The former general secretary of the Anglican mission agency Crosslinks, Bishop John Ball, has died at the age of 81 after a period of illness, his family have announced. During his ministry, John Ball served as the assistant bishop of the Diocese of Central Tanganyika, part of the Anglican Church of Tanzania; and upon his retirement served as an honorary assistant bishop in the Church of England’s Diocese of Chelmsford.
Bishop John saw his task as a missionary of “working himself out of a job” by creating a scenario where his work could be taken over by an indigenous African, his family said. This he achieved in his first missionary post, as a youth worker in Eldoret, in Kenya’s Diocese of nakuru; and in subsequent posts, including the manager of the Province of Kenya press and at the parish of Karen in Nairobi, where he was the last white vicar.
His time as the vicar of St Matthew’s Church in Eldoret, was “the first time we black people had been allowed in the vicarage here” a local resident told him when he returned for a visit 30-years-later. “Of course John would never have expected them not to come in,” his family said. “They were his brothers and sisters and the people God had called him to love.”
Bishop John was responsible for transforming the former Bible Churchmen’s Missionary Society to Crosslinks, in recognition that all people were valued and loved by God. “He believed that our Christian brothers and sisters from other cultures were able to be partners in mission just as effectively and sometimes more so than we from the white west,” his family said.
“His desire to bring people within the Good news of Christ’s love for them . . . drove him, often it seemed, to do three jobs at a time he worked so hard and give himself in so many ways to so many people,” they said.
The current mission director of Crosslinks, the Revd Canon Andy Lines, said that he regularly turns to Bishop John’s hand-over notes even though “I was not the one he was handing over to!”
He said that he was “still discovering ways, policies and processes that were put in place during John Ball’s tenure as general secretary, now more than twenty years ago.
“John and [his widow] Anne’s influence on the society has been massive and he established relationships in the UK, Ireland and around the world that I have benefitted hugely from. I will miss his wisdom and support but will continue to benefit from the fruit of his service to his Lord.”
His family said that “John would never have imagined himself becoming a bishop and the suggestion of going back to Africa and taking a job which an African could have done we believed vexed him. But he was willing to listen to God’s call and to realise that the post of assistant bishop in the Diocese of Central Tanganyika was one where he could serve out his working life effectively and well in a way which enabled the African Church and African Christians to grow in their faith and love for God.”

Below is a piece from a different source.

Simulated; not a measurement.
{"formula": "BaNpS3", "space_group": "Pnma", "property": "relaxed structure and formation energy", "method": {"name": "r²SCAN+rVV10", "program": "dft", "known_error": "On compounds of Pa to Cm in our tests, with or without rVV10, it missed over 50 measured formation enthalpies by 0.07 to 0.08 eV per atom and 147 volumes by 2.2% on average."}, "notes": ["A learned potential took the relaxation's first steps, and DFT finished it. No distortion of lower symmetry was looked for, except any that an order of spins or orbitals brings, so the crystal may be unstable against one.", "The values with spin–orbit coupling rest on a further run, with no atom moved and the spins started along c. All the others leave it out. With Pa to Cm we haven't tested the coupling's effect on the formation energy against measurement, and it can differ much between functionals and between programs.", "The hull is built from a list of measured and predicted phases of these elements, in the same method. Most of those were relaxed by a learned potential and then loosely by DFT, which in a few left the potential's cell as it was.", "In our tests the cohesive energies of Th to Cm missed by up to 1 eV per atom.", "A label such as S1 counts that element's sites, in the structure's order.", "The formation energy is relative to bcc Ba, α-Np and orthorhombic S₈.", "Our list of phases has no other structure of this formula, so none was compared.", "A partly filled 5f shell has several states in r²SCAN, and a calculation can end in one that is up to 0.1 eV per atom above the lowest, with another gap and another ranking of the magnetic orders.", "The moments on neptunium are the spins alone, without the orbital moment, which opposes the spin and is usually as large or larger. The real moments on neptunium, and their order, may be quite different, or they may vanish.", "Neptunium has no stable isotope, so this crystal is radioactive.", "With spin–orbit coupling a gap in r²SCAN+rVV10 is usually too narrow, so it needn't be nearer the real one than the gap without.", "r²SCAN+rVV10 can choose the wrong magnetic order, or give one to a crystal that really has none."], "values": {"formation_energy_eV_per_atom": -2.157, "energy_above_hull_meV_per_atom": 0, "cohesive_energy_eV_per_atom": 5.43, "band_gap_eV": 0.8, "gap_is_direct": true, "least_direct_gap_eV": 0.8, "density_g_per_cm3": 5.65, "volume_Å3_per_atom": 27.68, "magnetic_order": "ferromagnetic", "kind_of_order_is_decided_in_this_method": true, "net_moment_μB_per_formula_unit": 3.0, "formation_energy_with_spin_orbit_eV_per_atom": -2.153, "band_gap_with_spin_orbit_eV": 0.65, "dimensions_of_bonding": 3, "is_polar": false, "nearest_neighbours_Å": {"Np–S": 2.66, "Ba–S": 3.15}, "neighbours": {"Ba": "8 S at 3.15 to 3.60 Å [1 more S at 4.16 Å]", "Np": "6 S (2 at 2.66, 2 at 2.67 and 2 at 2.68 Å) [NpS₆ octahedron]", "S1": "2 Np at 2.66 Å (152° apart) and 2 Ba at 3.15 and 3.22 Å", "S2": "2 Np at 2.67 and 2.68 Å (151° apart) and 3 Ba (1 at 3.17, 1 at 3.42 and 1 at 3.60 Å)"}, "lowest_mixture_of_other_formulas": [{"formula": "BaNp2S5", "space_group": "P2_1/c", "share_of_atoms": 0.686, "formation_energy_eV_per_atom": -2.062, "structure_is_by_analogy": true}, {"formula": "Ba4NpS6", "space_group": "R-3c", "share_of_atoms": 0.314, "formation_energy_eV_per_atom": -2.325, "structure_is_by_analogy": true}], "energy_above_that_mixture_meV_per_atom": -13}, "structure": {"cell": {"a": 7.437, "b": 10.329, "c": 7.206}, "sites": [["Ba", "4c", 0.0591, 0.25, 0.4841], ["Np", "4a", 0, 0, 0], ["S", "4c", 0.48, 0.25, 0.5869], ["S", "8d", 0.2038, 0.5458, 0.7024]], "relaxed_in": "r²SCAN+rVV10", "before_relaxation": {"source": "a guess, made by putting other elements into another crystal's structure, and relaxing or resizing it with learned potentials", "space_group": "Pnma", "cell": {"a": 7.484, "b": 10.361, "c": 7.25}, "sites": [["Ba", "4c", 0.0591, 0.25, 0.4835], ["Np", "4a", 0, 0, 0], ["S", "4c", 0.4769, 0.25, 0.5872], ["S", "8d", 0.2056, 0.5458, 0.7042]]}}, "notes_on_the_results": {"notes": ["Through its 8 S, Ba shares faces with 2 Np, edges with 4 Ba and 4 Np, and corners with 6 Ba and 2 Np. Through its 6 S, Np shares faces with 2 Ba, edges with 4 Ba, and corners with 2 Ba and 6 Np (Np–S–Np 151 to 152°).", "The relaxed crystal is itself among the listed phases, one built by analogy with a form of BaUS₃.", "The band gap is direct, at Γ. Both edges of the gap belong to the majority spin. r²SCAN puts the filled 5f levels of neptunium too high and the empty ones too low, so the real gap may be much wider than r²SCAN's."]}, "run_times": {"relaxation_and_ground_state": ["The learned potential PET-OMat, first guess at the structure, which DFT may not use (20 atoms): 14 s on 4 vCPUs (AMD EPYC).", "r²SCAN+rVV10 single point, 26 runs (spin-polarised): from 46 s (20 atoms, 24 k-points, light settings) to 6.6 min (40 atoms, 40 k-points) on 16 vCPUs, summing to 69 min.", "r²SCAN+rVV10 single point (20 atoms, 24 k-points, light settings): 96 s on 4 vCPUs (AMD EPYC).", "r²SCAN+rVV10 relaxation (20 atoms, 36 k-points, spin-polarised, 6 steps): 3.6 min on 16 vCPUs (AMD EPYC).", "r²SCAN+rVV10 single point with band energies, 3 runs (20 atoms, spin-polarised): from 2.8 min (24 k-points, bands at 15 k-points) to 5.7 min (80 k-points, bands at 71 k-points) on 16 vCPUs (AMD EPYC), summing to 13 min.", "r²SCAN+rVV10+SOC single point with band energies, 2 runs (20 atoms, 24 k-points): 16 min (bands at 15 k-points) and 24 min (with a search for the band edges over many further k-points) on 16 vCPUs (AMD EPYC).", "Together these used 34 vCPU-hours."]}}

The Vicar General of the Diocese of Central Tanganyika, the Revd Canon George Chomolla, paid tribute to Bishop John. “As a diocese we remember the extra-ordinary ministry of Baba and Mama Ball during their life in the diocese. . . their many visits and confirmation safaris. We feel humbled by their service.”
Upon his retirement in 2000, he served the Diocese of Chelmsford in a voluntary capacity; both as an honorary assistant bishop in the diocese and as a preacher at the city’s Holy Trinity Church. Plans are still being made for his funeral, which will be held at Holy Trinity.
Bishop John Ball (11 December 1934 to 5 September 2016) leaves his wife Anne and their three children Mary, Philip and David.